4. Identification and Evaluation of Alternate Solutions
For each major problem identified in previous section, show how solutions from your reading can be reused, suggest and evaluate different possible solutions. Based on the merit you may classify which solutions are cost-effective and easier to implement. Compare your suggestion with the findings in the papers. In other words, you are not only going to reuse solutions from the research paper but also suggest additional solution(s).
5. Recommendations
In this section you may recommend best solutions in term of cost, effectiveness and efficiency … etc. from the solutions listed in previous section. You may report the details of the topic/technology selected in this section. Discuss the tool/application selected, its applicability in Knowledge Management domain, how it solves the problems in question and other technical details and features you want to include.
6. Implementation Plan
This section explains in detail the suggested solution, i.e. technology that will be implemented. Which resources and experts are required for implementation? When and where the plan will be carried out? What is hardware and other infrastructure required? A tentative detailed timetable for each task should be listed. Roughly estimate the cost for each action/resource as well. Licensing issues and other legal issues should also be addressed in this section. If applicable discuss briefly the stages in KM project. Plan should be realistic and achievable.
Bibliography & Citations
Be sure to include a standard, well-formatted, comprehensive bibliography with citations from the text referring to previously published papers in the scientific literature that you utilized or are related to your work. Always use a consistent
citation style for your references. The standard style used around the university is the Harvard Style. However, I will accept any other standard style (e.g. APA style) as long as it is used consistently.

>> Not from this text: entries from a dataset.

DFT results

(111) ScNi4As2 surface (P4_2/mnm, no. 136), no spin | DFT-r2SCAN | surface energy: 1.64 J/m2
TbFe4C (P6/mmm, no. 191) | DFT-r2SCAN | shear modulus: 86 GPa | Young's modulus: 218 GPa
tau-MnAl | DFT-r2SCAN | ratio of the second-greatest to the greatest of the three principal plasma energies: 0.60 | share of sunlight that a flat surface absorbs: 44 % | transmittance of daylight through a film 10 nm thick: 28 % | plasmonic quality −ε1/ε2 at 250 nm: 0.00 | reflectance at 250 nm: 44 % | contrast of the reflectance between polarisations at 250 nm: 2 points
BiSc3S6 (P2_1/m, no. 11) | r²SCAN+rVV10 | formation energy: -1.74 eV/atom
SrPd4As2 (P42/mnm) | linear response in r²SCAN | electron-phonon coupling λ in r2SCAN: 0.36
Ti4TaC4 (I4/m, no. 87) | Meep, on r²SCAN | wire-grid extinction ratio at 365 nm: 29.9 dB | wire-grid transmittance at 365 nm: 65 %
MgScAlO4 (R3m, no. 160) | r²SCAN+rVV10 | volume: 10.7 Å³/atom
(110) BaRh2Ga2 surface (Fddd, no. 70) | DFT-r2SCAN | work function: 3.41 eV
BaV3O8 (P21/m) | r²SCAN, quasi-harmonic to first order | mean linear thermal expansion at 300 K by r2SCAN: 9.6 10⁻⁶/K | mean linear thermal expansion from 300 to 1000 K by r2SCAN: 10.5 10⁻⁶/K | mean Grüneisen parameter at 300 K by r2SCAN: 0.85 | thermal pressure coefficient at 300 K by r2SCAN: 1.93 MPa/K
Y2SiTe (R-3m, no. 166) | r²SCAN+rVV10 | bulk modulus: 65 GPa
BS (P63/mmc) | rev-vdW-DF2 | formation energy: -0.45 eV/atom
YBiO3 (R3c, no. 161) | r²SCANh | formation energy: -2.52 eV/atom
hexagonal Ga2S3 (P61) | r²SCANh | electronic permittivity: 5.23 | lowest optical vibration at Γ: 46 cm⁻¹ | highest vibration at Γ, with the longitudinal shift: 434 cm⁻¹ [lab value: Ga2S3 (γ, F-43m): electronic permittivity 5.8 (298 K, infrared reflectivity)]
(112) Sc2Cd3In3 surface (Pmmm, no. 47) | DFT-r2SCAN | work function: 3.97 eV
Ca2Sb2O7 (Imma) | DFT-r2SCAN (remark: without LO-TO splitting) | highest zone-center phonon: 837 cm-1
AgCd2GaS4 (Pmn2_1, no. 31) | DFT-r2SCAN | volume: 23.5 Å³/atom [lab value: volume 23.30 Å³/atom (293 K, diffraction)]
BaSn3S4 (P2_1/c, no. 14) | DFT-HSE06 | computed band gap: 1.41 eV
LiSnS2 (R-3m, no. 166) | r²SCAN+rVV10 | density: 4.12 g/cm³ | energy above competing phases: 86 meV/atom | cohesive energy: 3.66 eV/atom | states at Fermi level: 0.34 per eV per atom
ZnSiAsP (Cc, no. 9) | DFT-HSE06 | computed band gap: 1.81 eV
(01-1) Cr6O11 surface (P-1, no. 2) | DFT-r2SCAN | work function: 5.56 eV
Sr2SiO4 (Imma, no. 74) | DFT-r2SCAN | density: 4.41 g/cm³ | energy above competing phases: 231 meV/atom | cohesive energy: 5.87 eV/atom [lab value: Sr2SiO4 (orthorhombic, Pnma): density 4.5 g/cm³ (298 K)]
UAl (Pmma, no. 51) | DFT-r2SCAN | density: 11.94 g/cm³ | energy above competing phases: 7 meV/atom | cohesive energy: 4.73 eV/atom | states at Fermi level: 1.14 per eV per atom
Ca2MoO4 (Pbca) | DFT-HSE06 | static dielectric constant: 16.1
SrLu2Se4 (Pnma) | r²SCAN+rVV10, without spin-orbit coupling, over all directions | electron effective mass: 0.44 m_e
wurtzite-stannite Ag2HgSnS4 | HSE06 with spin-orbit coupling where it matters, at 300 K | density-of-states mass of the electrons in HSE06: 0.14 mₑ
1:2 ordered perovskite Ba3MgNb2O9 | DFT-r2SCAN | formation energy: -3.21 eV/atom
MnAl2Si (P63/mmc) | r²SCAN, with independent particles | film's extinction coefficient k at 365 nm: 2.21 | film's refractive index n at 365 nm: 4.40
LaBN2 (P-1) | DFT-r2SCAN | bulk modulus: 128 GPa
ordered Sc2Mg0.5Zn2.5 (P4/mmm, no. 123), spin-orbit: if heavy | linear response in r²SCAN | electron-phonon coupling λ: 0.32
Fe4Pd5 (I4/mmm), (211) surface | DFT-r2SCAN | work function: 4.43 eV
Zn2V3O8 (P6_3mc, no. 186) | r²SCAN+U (remark: the magnetic order is undecided) | magnetic moment: 0.23 μB/atom
Y2Co2Zn (Immm, no. 71) | DFT-r2SCAN | bulk modulus: 86 GPa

Try to make your report EASY to read.
•Be sure to include an overview in the beginning, which outlines what the report will be describing, in a section-by-section fashion.
•Include simple examples (or better, a single simple example throughout), to help illustrate the ideas.
•A picture is worth (at least) a thousand words. Use figures, flow-charts, graphs, whenever appropriate.
•The material should be structured, and flow. It should NOT be a core-dump of everything you happened to read when you were looking at things related to X. Readers (read “the people who will assign your grade!”) get annoyed by having to wade through irrelevant material.
•Also, proof-read your report. As a grader, I find it very irritating to read a report that has pages of easy-to-fix typos, illegible figures, missing citations, etc. And you really don’t want to irritate the person who is assigning your grade…
•Your report should be self-contained. You are allowed to copy figures from other sources (if they are properly credited). But if you do, be sure to define the terms that appear in that figure!
•Save trees — hand in a 2-sided version. And use section numbers, and page numbers!
5. Academic Integrity
Copying or paraphrasing someone’s work (code included), or permitting your own work to be copied or paraphrased, even if only in part, is not allowed, and would result in a disciplinary action according to the university policy. Any resources or ideas borrowed from other sources should be explicitly referenced in text and bibliographies.